What are industry standards for lead scoring rules?

  • Updated

There isn't a universal "right" number for any scoring rule - the right answer depends on your funnel, your content, and how your sales team defines a qualified lead. That said, most B2B teams end up in a similar ballpark. Use the values below as a starting point for your first pass, then tune them as you observe how scored leads actually convert.

Who does this: Marketing ops uses this as a reference; sales leadership signs off on the final numbers
Time needed: 15 minutes to read; 30 to 45 more to adapt the values to your business
Why this matters: The philosophy matters more than the exact numbers. Scoring has to reflect your definition of buying behaviour. Borrow these values to get moving, then revise quarterly based on what you see in real opportunities.
In plain English: Pick a target score for "sales-ready" (we suggest 40). Then weight each behaviour by how close it gets a prospect to that target. A pricing page visit by itself might be worth the whole 40; an email open is worth 1.
How to use this page: This is a reference for the philosophy behind each score. For the full setup walkthrough, see Setting Up a Lead Scoring System.

Marketing funnel stages and score ranges

  • Unengaged: 0
  • Top of Funnel (Engaged): 1 to 10
  • Middle of Funnel: 11 to 29
  • Bottom of Funnel: 30 to 39
  • Marketing-Qualified / Sales-Ready: 40 to 60
  • Hot Leads for Sales: 60+

Time period: Start of buying cycle to close of sale

Target MQL-to-sales-accepted-lead handoff: 40 points. Define a specific threshold for "ready to talk to sales," then rate every other behaviour as a fraction of that target.

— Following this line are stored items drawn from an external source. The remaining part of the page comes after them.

Calculated properties

| compound | symmetry | case | experiment | functional | remark | result |
|---|---|---|---|---|---|---|
| tetragonal Ni4 P2 Yb1 | P42/mnm | - | - | DFT (r2SCAN) | - | density ρ 8.89 g/cm³; decomposition energy ΔEd (compound minus competing phases) 0 meV/atom; cohesive energy Ec 4.73 eV per atom; electronic density of states at the Fermi level N(EF) 0.82 per eV per atom |
| MnSb3 | Im-3 | - | - | DFT (r2SCAN) | - | formation energy per atom 0.0 eV per atom |
| tetragonal B4 Fe4 Pr1 | P42/n | - | - | DFT (r2SCAN) | - | modulus of rigidity 110 GPa; elastic modulus 268 GPa |
| Fe2CoSn | F-43m | dilute Ta solute | - | DFT (r2SCAN) | - | enthalpy of dissolution per Ta atom -0.78 eV; heat of solution of tantalum at its solubility limit -0.47 eV; volume change per Ta solute atom -2.2 Å^3 |
| BiSbS3 | Pnma | - | - | r²SCAN+rVV10 | - | modulus of rigidity 19 GPa; elastic modulus 49 GPa |
| TbAuCd | P-62m | - | - | DFT (r2SCAN) | - | bulk modulus K 89 GPa |
| monoclinic Cr1 Fe1 O6 Y2 | P21/c | - | - | r²SCAN+U | - | modulus of rigidity 98 GPa; elastic modulus 253 GPa |
| tetragonal Al4 Fe3(001) surface | I4/mmm | - | - | BEEF-vdW, on RPBE's structures | - | energy of adsorption Ead of oxygen at the BEEF-vdW level -1.41 eV; energy of adsorption Ead of nitrogen at the BEEF-vdW level -0.81 eV; ΔE_N* − ΔE_O* from BEEF-vdW 0.59 eV |
| orthorhombic O5 Si1 Zn2 | Imm2 | - | - | hybrid DFT (HSE06) | - | calculated minimum direct energy gap 4.45 eV |
| orthorhombic C1 Ti1 Zr1 | Imma | - | - | DFT (r2SCAN) | - | modulus of rigidity 76 GPa; elastic modulus 192 GPa |
| monoclinic Ge2 Ni1 Rh1 | P21/m | - | - | DFT (r2SCAN) | - | modulus of rigidity 67 GPa; elastic modulus 177 GPa |
| C2N2 | Pbca | start: r²SCAN | - | G₀W₀@r²SCAN | - | min. Eg^dir (G0W0, r2SCAN start) 8.70 eV; energy difference between the lowest direct and fundamental quasiparticle gaps (G₀W₀, r²SCAN starting point) 0.00 eV |
| monoclinic Ag2 O4 Si1 Zn1 | Pc | - | - | DD-r²SCANH with spin-orbit coupling | - | calculated E_gap 3.2 eV |
| monoclinic La2 O1 S2(10-2) surface | P21/c | - | - | DFT (r2SCAN) | - | surface energy σ 0.7 J/m² |
| orthorhombic Al1 Si2 Tm2(110) surface | Immm | - | - | DFT (r2SCAN) | - | surface energy σ 1.3 J/m² |
| monoclinic Bi1 In1 Sn4(010) surface | C2/m | - | - | DFT (r2SCAN) | perhaps lowered by a distortion | surface energy σ 0.3 J/m² |
| orthorhombic As1 Se1 Zr1 | Immm | - | - | DFT (r2SCAN) | - | total magnetic moment per atom 0.0 μB per atom |
| Ca35TaN12Te18 | P1 | (010) surface | - | r²SCAN+rVV10 | may be polar | surface energy σ 0.8 J/m² |
| orthorhombic Ga3 O7 Sm1 Sr1 | Cmm2 | - | - | hybrid DFT (HSE06) | 4f levels left out | calculated E_gap 5.0 eV |
| Ta2V2C3 | C2/m | temperature: 1600 | - | PET-MAD, by classical dynamics | - | mean CLTE, 300 K to 1600 K (MD, universal potential) 7.2 ppm/K |
| cubic antiperovskite Sr3SnO(210) surface | - | - | - | r²SCAN+rVV10 | - | workfunction 2.8 eV |
| orthorhombic Ca2 O4 Zr1 | Pbca | - | - | PBEsol ΔSCF, scaled to measurement | - | estimated position of the lowest-energy 4f–5d absorption of trivalent cerium 3.12 eV |
| cubic Li1 O8 Pa3 | Pm-3m | Vac_O^{0}, O-rich regime | - | DFT (r2SCAN) | - | formation enthalpy 5.3 eV |
| InAlO3 | P63/mmc | interstitial H | - | r²SCAN, against HSE06's band edges | - | donor level below the CBM 0.41 eV; min(ET − EV, EC − ET) for the deepest defect level 0.41 eV; acceptor ionisation energy (EA − EV) 3.64 eV; E_f(H_i⁺) at the VBM referenced to H2(g) -1.36 eV |
| tetragonal Al16 Cd1 Ge8 Mg7 N32 | I-42m | - | - | r²SCANh | - | volume 11 Å^3/atom |
| hexagonal Al5 Pd2 | P63/mmc | - | - | DFT (r2SCAN) | - | bulk modulus K 114 GPa |
| tetragonal C4 Ta3 Zr1 | I4/mmm | B as a dilute alloying solute | - | DFT (r2SCAN) | - | solution energy of B on the C site -0.29 eV; enthalpy of solution of B substituting for C at the solubility limit 0.46 eV; B_C defect relaxation volume ΔV_rel 2.0 Å^3 |
| wurtzite-stannite Ag2HgSnS4(010) surface | - | - | - | r²SCAN+rVV10 | - | ionisation energy 5.6 eV |
| LiCuTe | P4/nmm | neutral Cu vacancy, Cu-rich | - | r²SCAN+rVV10 | - | formation enthalpy -0.5 eV |
| Al3Si | Pm-3m | - | - | DFT (r2SCAN) | - | modulus of rigidity 23 GPa; elastic modulus 63 GPa |
| SbAsS3 | Pnma | - | - | the study of doping limits (r²SCAN+rVV10, against HSE06's band edges) | - | CBM energy minus n-type Fermi-level pinning energy 1.081 eV |
| monoclinic Ba2 O7 Si2 Zn1 | C2/c | - | Ba2 O7 Si2 Zn1 (C2/c): density 4.75 g/cm³ (Eu-doped) | DFT (r2SCAN) | - | density ρ 4.72 g/cm³; decomposition energy ΔEd (compound minus competing phases) -18 meV/atom; cohesive energy Ec 5.90 eV per atom |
{"formula": "Na4MoO5", "sg": "I4", "xc": "DFT-r2SCAN", "formation energy from the elements [eV per atom]": -2.06}
{"formula": "Na4InSbO6", "sg": "C2, monoclinic", "xc": "DFT-r2SCAN", "hole mass 2° off the bc-plane normal [m0]": 8.2, "b-axis hole effective mass [m0]": 14, "valence-band hole effective mass at an angle of 2° to c [m0]": 20}
{"formula": "ZrNiRhPd", "sg": "Pmmm, orthorhombic", "xc": "DFT-r2SCAN", "4d-projected local density of states at the Fermi level per eV per zirconium atom": 0.20, "3d-projected local density of states at the Fermi level per eV per nickel atom": 1.11, "4d-projected local density of states at the Fermi level per eV per rhodium atom": 0.66, "4d-projected local density of states at the Fermi level per eV per palladium atom": 0.38}
{"formula": "GdTmCl6", "sg": "C2, monoclinic", "xc": "r2SCAN+rVV10", "formation energy from the elements [eV per atom]": -2.66}
{"formula": "Ni24Ir5", "sg": "I-43m, cubic", "xc": "DFT-r2SCAN", "absolute local spin moment on Ni including SOC [μ_B]": 0.84, "absolute local spin moment on Ir including SOC [μ_B]": 0.84, "net μ_spin (SOC) [μB per formula unit]": 22.94}
{"formula": "ThP2S6", "sg": "P42/m, tetragonal", "xc": "r2SCAN+rVV10", "elastic constant C11 [GPa]": 37.7, "elastic constant C12 [GPa]": 4.2, "elastic constant C13 [GPa]": 19.0, "elastic constant C33 [GPa]": 80.0, "elastic constant C44 [GPa]": 14.7, "elastic constant C66 [GPa]": 3.6}
{"formula": "YVNi2Sn2", "sg": "Pmn21", "xc": "DFT-r2SCAN", "b-axis hole effective mass [m0]": 0.90, "c-axis hole mass m_h,c [m0]": 1.6, "a-axis hole effective mass [m0]": 4.8}
{"formula": "KPbScCl6", "sg": "P-31c, trigonal", "xc": "r2SCAN+rVV10", "K 3p electron count per atom (filled states)": 6.0, "mean energy of the filled potassium 3p states measured from the valence band edge [eV]": -11.42, "Pb 6s electron count per atom (filled states)": 2.0, "mean energy of the filled lead 6s states measured from the valence band edge [eV]": -5.54, "Pb 6p electron count per atom (filled states)": 1.2, "Sc 3d electron count per atom (filled states)": 1.5}
{"formula": "CsTbSe4", "sg": "P4/nbm", "xc": "r2SCAN+rVV10", "splitting of the top two valence bands [eV]": 0.75}
{"formula": "Fr2S2", "sg": "Immm, orthorhombic", "xc": "r2SCAN+rVV10", "splitting of the top two valence bands [eV]": 0.47}
{"formula": "USn2F8", "sg": "C2/m", "xc": "r2SCAN+rVV10", "absolute local spin moment on U including SOC [μ_B]": 1.57, "net μ_spin (SOC) [μB per formula unit]": 1.92}
{"formula": "MgHfAgAu", "sg": "F-43m", "xc": "DFT-r2SCAN", "real part of the dielectric constant at a wavelength of 633 nm": -4.2, "ε″(633 nm)": 9.8}
{"formula": "YSc3Pd2", "sg": "Pmc21, orthorhombic", "xc": "DFT-r2SCAN", "CIELAB lightness": 75, "color coordinate a*": 3, "colour coordinate b*": 7, "metric chroma C*_ab": 7}
{"formula": "Sr3Au2Zn2Sb4", "sg": "P-3m1", "case": "121Sb Mössbauer spectrum", "xc": "r2SCAN+rVV10", "average Mössbauer isomer shift (IS) referenced to InSb [mm/s]": 1.34}
{"formula": "TiTa6Ru5", "sg": "Cmmm", "xc": "DFT-r2SCAN", "Ti 3d electron count per atom (filled states)": 3.2, "band center ε_3d − E_F of occupied Ti states [eV]": -1.57, "Ta 5d electron count per atom (filled states)": 3.8, "band center ε_5d − E_F of occupied Ta states [eV]": -3.34, "Ru 4d electron count per atom (filled states)": 7.3, "band center ε_4d − E_F of occupied Ru states [eV]": -3.72}
{"formula": "MoRhCu", "sg": "Imm2, orthorhombic", "xc": "DFT-r2SCAN", "plasma frequency [eV]": 5.51, "Fermi-surface rms average of v_F [×10⁵ m/s]": 5.14, "ρ_0 × λ [×10⁻¹⁶ Ω m²]": 8.86, "minimum plasma frequency [eV]": 4.18, "Drude plasma energy (maximum over directions) [eV]": 6.51, "ρλ product along the best axis [×10⁻¹⁶ Ω m²]": 6.48}
{"formula": "ScCoIr", "sg": "Imma, orthorhombic", "xc": "DFT-r2SCAN", "electronic density of states N(E_F) with SO coupling [per eV per atom]": 0.62, "E_coh (SOC) [eV per atom]": 5.66}
{"formula": "YAg8Zn4", "sg": "I4/mmm, tetragonal", "xc": "DFT-r2SCAN", "principal component of the electric field gradient at the yttrium site [×10²¹ V/m²]": 0.77, "yttrium electric field gradient (EFG) asymmetry parameter": 0.00, "principal component of the electric field gradient at the zinc site [×10²¹ V/m²]": -1.84, "zinc electric field gradient (EFG) asymmetry parameter": 0.26, "magnitude of C_Q(Zn) [MHz]": 5.42, "highest Zn NQR frequency [MHz]": 1.61}
{"formula": "Hf6CrSn2", "sg": "P-62m, hexagonal", "xc": "DFT-r2SCAN", "magnetization M [μB/atom]": 0.00}
{"formula": "AgTiO3", "sg": "P-1, triclinic", "xc": "DFT-r2SCAN", "m*_DOS (electrons) [m0]": 7.1, "effective density of states in the conduction band at 300 K [cm⁻³]": 4.7e+20, "E(next same-spin CB) − E(lowest CB) [eV]": 0.00, "hole mass [m0]": 6.7, "hole density-of-states effective mass [m0]": 8.5, "effective density of states in the valence band at 300 K [cm⁻³]": 6.2e+20}
{"formula": "Cm6HfO12", "sg": "R-3, rhombohedral", "xc": "DFT-r2SCAN", "shortest Hf–O distance [Å]": 2.10, "shortest Cm–O bond length [Å]": 2.25}
{"formula": "Y2MgC", "sg": "P63/mmc", "xc": "DFT-r2SCAN", "V/N [Å³/atom]": 24.0}
{"formula": "Ac2ZrP2N6", "sg": "R-3m, rhombohedral", "xc": "DFT-r2SCAN", "effective mass of conduction electrons within the a–b plane [m0]": 0.92, "electron effective mass m_e* along the c direction [m0]": 0.49}
{"formula": "BaSr2Cu3O6", "sg": "P4/mmm", "xc": "DFT-HSE06", "maximum absolute local magnetic moment on Cu (atomic-sphere integration) [μ_B]": 0.58}
{"formula": "YCd4O(BO3)3", "sg": "Cm, monoclinic", "xc": "DFT-r2SCAN", "principal component of the electric field gradient at the yttrium site [×10²¹ V/m²]": -8.44, "yttrium electric field gradient (EFG) asymmetry parameter": 0.66}
{"formula": "Cs3Sn4Cl12", "sg": "Im-3m, cubic", "xc": "r2SCAN+rVV10", "interband contribution to ε_2 at 0.5 eV": 0.15, "interband contribution to ε_2 at 0.75 eV": 0.08, "interband contribution to ε_2 at 1 eV": 0.05, "interband contribution to ε_2 at 1.25 eV": 0.03, "interband contribution to ε_2 at 1.5 eV": 0.02, "interband contribution to ε_2 at 2 eV": 0.01}
{"formula": "Ta3SBr4Cl3", "sg": "P3m1, trigonal", "xc": "r2SCAN+rVV10", "avg. Bader charge (Ta) [e]": 1.67, "avg. Bader charge (S) [e]": -0.89, "avg. Bader charge (Br) [e]": -0.58, "avg. Bader charge (Cl) [e]": -0.60}
{"formula": "Na5UO2(HSO4)(SO4)3·H2O", "sg": "P-1", "xc": "DFT-HSE06", "theoretical lowest direct bandgap [eV]": 3.91, "theoretical E_gap with SO coupling [eV]": 3.69, "theoretical direct band gap with SOC [eV]": 3.69}
{"formula": "YMgNiCu", "sg": "F-43m, cubic", "xc": "DFT-r2SCAN", "plasma frequency [eV]": 5.81, "Fermi-surface rms average of v_F [×10⁵ m/s]": 5.97, "ρ_0 × λ [×10⁻¹⁶ Ω m²]": 9.05}
{"formula": "Y2Fe2RhIr2B4", "sg": "Fmmm, orthorhombic", "xc": "DFT-r2SCAN", "average Bader volume of Y [Å³]": 14.1, "average Bader volume of Fe [Å³]": 11.7, "average Bader volume of Rh [Å³]": 16.7, "average Bader volume of Ir [Å³]": 17.4, "average Bader volume of B [Å³]": 9.2}
{"formula": "BaGeTeO6", "sg": "P-31c, trigonal", "xc": "DFT-r2SCAN", "bulk modulus [GPa]": 106}
{"formula": "Sc3RhGa2AlSn2", "sg": "Amm2, orthorhombic", "xc": "DFT-r2SCAN", "electronic density of states N(E_F) with SO coupling [per eV per atom]": 0.29}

Standard activities, scores, and philosophy

Activity Score Philosophy
Was sent any message 0 You could send 40 messages in a week. If none are opened, the recipient isn't any more sales-qualified than anyone else.
Opened any message 1 An open is nice to see, but doesn't indicate buying interest on its own.
Clicked on any message 1 to 5 A click shows you have attention, but isn't itself buying behaviour. Tip: set this to (11 minus your "Downloaded Media" score). If Downloaded Media = 10, Clicked on Message = 1.
Viewed a form 0 Hesitation at the form can mean the prospect isn't seriously evaluating yet. They'll still pick up points from "Visited a web page."
Submitted any form 10 Trading information for content is a strong signal.
Downloaded any media 5 to 20 Downloading Media Assets means prospects are consuming content you designed to guide their buying journey. Often very strong. Typical value: 10.
Visited any landing page 2 Typically weighted more than a general web page visit. Prospects also pick up points from "Visited a web page."
Visited any web page 1 Ask yourself: how many pages should a prospect view before you want sales to engage? Divide 40 by that number.
Clicked any social post 1 to 5 Clicking content posted through Act-On's social publish tool. Engagement, not strong intent.
Registered for any webinar 5 Registration signals interest and reveals topic priority.
Attended any webinar 35 Registering and showing up is close to sales-ready. Route to sales immediately.
Clicked any organic search listing 5 to 10 Click-through from an unpaid search result. Flexible category and can include accidental visits.
Clicked any paid search ad 10 to 15 Clicking an AdWord. PPC gets weighted heavily.
Unique: Visited Pricing page 40 Pricing page traffic is usually a pure buying signal.